What film do you suggest to use for the real world? Or is digital more real? How about lenses? Which one is the most real?
Digital is for people who can only deal with two states: 0 or 1, True or False, On or Off, Right or Wrong, Right or Left
Would you rather lose a leg, or an arm? All that only applies to 1-bit
...5-bit digital lets you chose which finger/toe gets taken v which ear, and a few other options.
...With 8-bit digital you have 256 variants in between True v False, Far right v Far left (moderation in between), Black v White.
Photrio is no longer analog v digital, it has hybrid too, but some traditionalists have a hard time adjusting. Oil or acrylic? what about watercolor?!
My prior comment was made in jest, about the analog vs. digital very polar sentiments that can be found on this forum. Besides, most 'digital' in cameras is 14-bit. I have no agenda it this regard. I shot film for 50 years, I shot digital for about 18 years, I still own both.
Now we're discussing the backing of enlargement paper?!
I choose between high-end brands based on their specific selection. MC Hoya are every bit as good optically as B&W or Heliopan, maybe better in certain cases, and easier to clean in my opinion. But one point not even mentioned yet is how different kinds of microfiber lens cloths or solutions might work slightly differently in that respect. Brass versus anodized aluminum rings? - not that big a deal. Brass is nominally superior, but also quite a big heavier if you need to carry a quantity of them of larger diameter backpacking, for example. There's also quite a cost differential independent of actual optical performance.

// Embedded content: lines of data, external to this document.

Al 0.459 0.506 9.132
Al 2.78 6.808 9.132
O 3.21 2.758 9.194
Tb 0.892 4.105 9.22
O 0.03 9.06 9.194
Tb 2.348 10.406 9.22
Ge 3.72 1.087 9.52
Ge 6 7.388 9.52
O 0.715 1.89 10.254
O 5.241 4.653 10.251
O 2.524 8.191 10.254
O 4.479 10.955 10.251
O 3.876 0.939 11.275
O 5.844 7.241 11.275
O 1.087 4.603 11.374
O 2.153 10.904 11.374
Ge 0.538 1.781 12.009
Ge 2.702 8.082 12.009
O 0 0.075 12.285
O 3.239 6.377 12.285
Tb 5.481 5.124 12.404
Tb 4.239 11.426 12.404
O 5.654 2.735 12.493
O 4.066 9.037 12.493
Al 3.829 2.147 12.593
Ge 2.191 4.979 12.629
Al 5.89 8.448 12.593
Ge 1.049 11.28 12.629
O 3.55 3.913 12.689
O 6.169 10.214 12.689
O 1.987 1.871 12.961
O 1.253 8.172 12.961
O 0.992 5.26 13.897
O 2.248 11.561 13.897
O 4.232 1.041 13.996
O 5.488 7.343 13.996
O 5.226 4.431 14.933
O 4.493 10.732 14.933
O 0.31 2.389 15.204
O 2.93 8.69 15.204
Ge 5.431 1.322 15.265
Al 0.589 4.155 15.301
Ge 4.289 7.624 15.265
Al 2.651 10.456 15.301
O 2.414 3.566 15.4
O 0.826 9.867 15.4
Tb 2.241 1.177 15.49
Tb 0.999 7.478 15.49
O 3.24 6.226 15.608
O 0 12.528 15.608
Ge 3.777 4.521 15.885
Ge 5.942 10.822 15.885
O 4.327 1.699 16.52
O 5.393 8 16.52
O 0.636 5.362 16.618
O 2.604 11.664 16.618
O 2.001 1.648 17.642
O 3.955 4.412 17.639
O 1.239 7.95 17.642
O 5.764 10.713 17.639
Ge 0.48 5.214 18.373
Ge 2.76 11.516 18.373
Tb 4.132 2.196 18.674
O 6.449 3.543 18.7
Tb 5.587 8.498 18.674
O 3.27 9.845 18.7
Al 3.699 5.795 18.762
Al 6.02 12.097 18.762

I still do not have a need for the graduated filter.
My issue is the need to finely adjust the position of the graduated filter vertically to suit the location of the horizon as framed, yet the systems which I am familar with are not necessarily well designed to hold that position.
Having camera on tripod helps, but one hand for holding the filter and the other hand for the shutter does not alleviate enough any inadvertant change in the vertical placement of the filter while also peering into the eyepiece.
and using a filter needing vertical fine positioning, while sticking one's head under a Large Format camera dark cloth, and then also needing to insert a sheet film holder and withdraw the dark slide...one needs to be an octopus!
That is primary among my objections. Next is the artificial demarcation of the horizon that may appear.
Indeed. Horizons are not always nice straight lines...sometimes land masses break the horizon, sometimes the horizon is a jagged city skyline, and sometimes the horizon is a curve.
Besides one could use a piece of cardboard in the darkroom to darken the sky with out the super useless graduated filters. The card board can be used to make a graduated sky.
Filters. Eh heh. I fell for this too, in the 1980s when I bought heavily into Nikons. Got them all. Nikkors. Top dollar ones.
Now and then I've used a yellow. Also an orange. Maybe once, a red. The rest lie at rest in their nice plastic cases, pristinely new, unused. A small fortune in glass.
In all my time in photography, every pro shooter I've ever met used (and still uses) clear UVs. So I bought Nikkor UVs. Every lens I own has one.
And that's all. Nowadays it can all be added in post processing.
Odd, this. They do what they do well, but we can get by just as well without.
So what I'm saying is, get UVs, but for the rest, save your money.
What about graduated ND filters?
Besides one could use a piece of cardboard in the darkroom to darken the sky with out the super useless graduated filters. The card board can be used to make a graduated sky.